Comparative Study of Non-Dissipative Structure-Dependent Integration Methods

• Main Authors: Yen-Rong Chen, 陳彥蓉
• Other Authors: 張順益
• Format: Others
• Language: zh-TW
• Published: 2018
• Online Access: http://ndltd.ncl.edu.tw/handle/gtbbk7

碩士 === 國立臺北科技大學 === 土木工程系土木與防災碩士班 === 106 === Four structure-dependent integration methods are explored and compared in this work. These integration methods are different from conventional integration methods since their coefficients of the difference equations are not scalar constants but can be functions of the product of the initial structural properties and step size. Either favorable or adverse numerical properties of each structure-dependent integration method are thoroughly explored. For comparison purpose, numerical properties of the commonly used Newmark family method are also investigated. The favorable properties include unconditional stability, second-order accuracy, explicit formulation and no overshoot in both transient and steady-state responses. Whereas, the adverse properties that might be experienced for structure-dependent integration methods are conditional stability for stiffness hardening systems, a high frequency overshoot in steady-state responses, a poor capability of capturing structural nonlinearity and a weak instability. All the four structure-dependent integration methods can only have conditional stability for stiffness hardening systems. Hence, a stability amplification factor can be applied to enlarge the unconditional stability interval. As a result, an unconditional stability can be achieved for certain stiffness systems after using an appropriate stability amplification factor except for TLM. In addition, these integration methods also show a high frequency overshoot in steady-state responses.
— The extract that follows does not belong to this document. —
{"compound": "Cu2TaFrCl8", "space_group": "P-1", "method": "ML-r2SCAN+rVV10", "average electron effective mass [m_0]": 4.0}
{"compound": "Fr2Ti4Nb5P5O32", "space_group": "Pc", "method": "ML-r2SCAN+U", "average electron effective mass [m_0]": 6.9}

However, they can be eliminated by introducing a load-dependent term into the displacement difference equation. It is very important to find that CRM and TLM have a weak instability property, which may lead to an inaccurate solution or even numerical instability. Although CEM and CFM2 generally have no weak instability, they exhibit a poor capability for seizing structural nonlinearity. Notice that CRM is a special member of CFM2 and is the only member that exhibits a weak instability for CFM2. In general, CFM1 can have all the desired numerical properties while it does not show any above-mentioned adverse properties. Consequently, it is strongly recommended for practical applications.